In earlier threads it has been stated that the FSF is now trying to impose its moral viewpoint on users, developers and the world. The GPL has *always* been about ethical issues and the four freedoms. This has been raised elsethread and has not been satisfactorily answered.
Look at freedom 1: The freedom to study how the program works, and adapt it to your needs. Access to the source code is a precondition for this.
Do you see 'tit for tat' anywhere? Access to the source code is (just) a "precondition". Now the FSF and many other developers have judged that the preconditions have changed (DRM enters the fray), and they have judged this in the context of the four freedoms. They have always understood 'adapt' to exclude the meaning "having to buy or assemble new hardware". The tit for tat aspect of the GPL is a means to an end and a piece of a bigger puzzle.
There is only ONE material difference between the kernel devs position and the FSF position, and it is about where to draw to the line.
If you think the GPL is about tit for tat and nothing else your position is at least understandable. In that (warped) view perhaps one can accuse the FSF of bending their position and "abusing trust for political means". But the FSF position in view of the four freedoms is entirely consistent and has always been.

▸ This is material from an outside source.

When Fe diffusing interstitially in AlN (aluminium nitride) (net charge 0, unpaired electrons: 2) is calculated with r2SCAN (remark: 2 of the search's elastic bands or relaxations gave no result, which could hide a lower path), the E_mig within the (0 0 1) plane is 1.08 eV and the 3D migration energy E_m (upper bound) is 2.14 eV. We ran HSE06 on H diffusing interstitially in CdTe (cadmium(II) telluride) (singly positive) (remark: this method missed its lab check) and found that its 3D migration barrier is 0.63 eV. When Na migration by the interstitial mechanism in InGaZnO4 (ordered crystalline, charge +1) is calculated with HSE06 (remark: this method missed its lab check), the migration energy E_m parallel to [0 1 0] is 0.73 eV. We ran r2SCAN on Ta diffusing interstitially in θ-aluminium oxide (doubly positive, unpaired electrons: 1) and found that its E_mig along [0 0 1] is 1.66 eV and its 3D migration energy E_m (upper bound) is 2.65 eV. When As diffusing interstitially in wurtzite beryllium monoxide (singly negative) is calculated with r2SCAN, the 3D migration barrier is 1.01 eV. When H diffusing interstitially in 3C-carborundum (singly positive) is calculated with r2SCAN (remark: this method missed its lab check), the 3D migration barrier is 0.55 eV. When Sn migration by the vacancy mechanism in ZnTe in F-43m (zinc-blende, on Zn's site, paired with a vacancy of Zn, charge 0) is calculated with r2SCAN, the 3D migration barrier is 1.42 eV and the max. E_TS over solute jumps is 1.29 eV. When Fe diffusing interstitially in MgO (magnesium monoxide) (doubly positive, unpaired electrons: 4) is calculated with HSE06, the 3D migration barrier is 0.24 eV. We ran HSE06 on Y-vacancy-assisted migration of Y-site Fe in rhombohedral yttrium oxide fluoride (triply negative, unpaired electrons: 5) and found that its E_mig within the (0 0 1) plane is 3.07 eV and its max. E_TS over solute jumps is 2.50 eV. We ran HSE06 on a learned potential's paths on Na migration by the interstitial mechanism in Na2Cu(NO3)4 in P21/c (charge: 1, path: the easiest) and found that its migration barrier is 0.56 eV. We ran HSE06 on Si migration by the interstitial mechanism in GaSb (zinc-blende, charge +2) and found that its 3D migration barrier is 1.47 eV. When O vacancy hopping in rock-salt strontium monoxide (doubly positive) is calculated with HSE06 (remark: not checked against measurements), the E_m (shortest jump, 3.65 Å) is 1.53 eV. We ran CCSD(T) embedded in RPA+ on Al diffusing interstitially in zinc-blende boron monoarsenide (singly positive) (remark: In r2SCAN a form with the displaced host atom further from the guest, or the host further rearranged, lies up to 0.7 eV below the lowest compact form; The region's orbitals weren't clearly set apart from the rest in both structures, so the two regions may not be alike; this method missed its lab check) and found that its 3D migration barrier is 0.86 eV. When Si diffusing interstitially in GaAs (gallium monoarsenide) (net charge 0) is calculated with HSE06, the 3D migration barrier is 0.75 eV. We ran r2SCAN on H diffusing interstitially in ZnO (zinc monoxide) (singly positive) (remark: this method missed its lab check) and found that its 3D migration barrier is 0.71 eV. We ran r2SCAN on Cl diffusing interstitially in tetragonal strontium titanium oxide (singly negative) and found that its 3D migration barrier is 1.63 eV. When As diffusing interstitially in diamond-cubic carbon (singly positive, unpaired electrons: 2) is calculated with r2SCAN (remark: If the spin changes on the way, to 0 unpaired electrons, the barrier in r2SCAN could be as low as 7.98 eV; If the spin changes on the way, to 0 unpaired electrons, the barrier in HSE06 could be as low as 7.86 eV), the 3D migration barrier is 8.35 eV. We ran r²SCAN on a learned potential's paths on Ga diffusing interstitially in hexagonal Ga2Tb in P6/mmm, no. 191 (path: the easiest) and found that its migration barrier is 0.41 eV. When Zn vacancy hopping in orthorhombic ZnGa2O4 (zinc gallium oxide) in Imma, no. 74 (ion charge: 2, path: the easiest) is calculated with HSE06 on a learned potential's paths, the migration barrier is 0.45 eV. We ran RPA+ on HSE06's orbitals on Mn diffusing interstitially in InP (indium monophosphide) (doubly positive, unpaired electrons: 5) and found that its 3D migration barrier is 0.86 eV. When O-vacancy-assisted migration of O-site N in monoclinic zirconium oxide (singly negative) is calculated with HSE06, the E_mig along [0 1 0] is 2.93 eV and the max. E_TS over solute jumps is 2.83 eV. When Cu migration by the interstitial mechanism in Si2N2O (orthorhombic, charge 0, unpaired electrons: 1) is calculated with RPA+ on HSE06's orbitals (remark: The program warned of lost_moment; this method missed its lab check), the migration energy E_m parallel to [0 0 1] is 0.27 eV. When P-vacancy-assisted migration of P-site Se in GaP (gallium monophosphide) (doubly negative) is calculated with r2SCAN, the 3D migration barrier is 3.08 eV and the max. E_TS over solute jumps is 2.71 eV. When vanadium diffusing interstitially in AlAs (aluminium arsenide) (doubly positive, unpaired electrons: 3) is calculated with RPA+ on HSE06's orbitals, the 3D migration barrier is 1.80 eV.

Then there are a lot of entirely immaterial differences (patents and supposed license hijacking), and there is obviously a whole cesspool of bad blood. Then people have different crystal balls. Some think powerful forces are at work to force DRM down our throat everywhere. Opinions differ on this as well as on the best course of licensing even if it were true.
I find the accusations of the FSF acting in bad faith incomprehensible. It is probably due to the persona of rms and the history of what's gone before. I had hoped that people would be able to communicate with Eben Moglen, but statements from Linus Torvalds imply bad blood even there.
As someone who does not yet unequivocally support GPL v3 (but I certainly prefer free over open) I am frankly surprised by the FSF bashing on the kernel devs side.
You cannot reduce GPL v2 to 'quid pro quo' and I see no grounds for your characterization 'eye for eye'.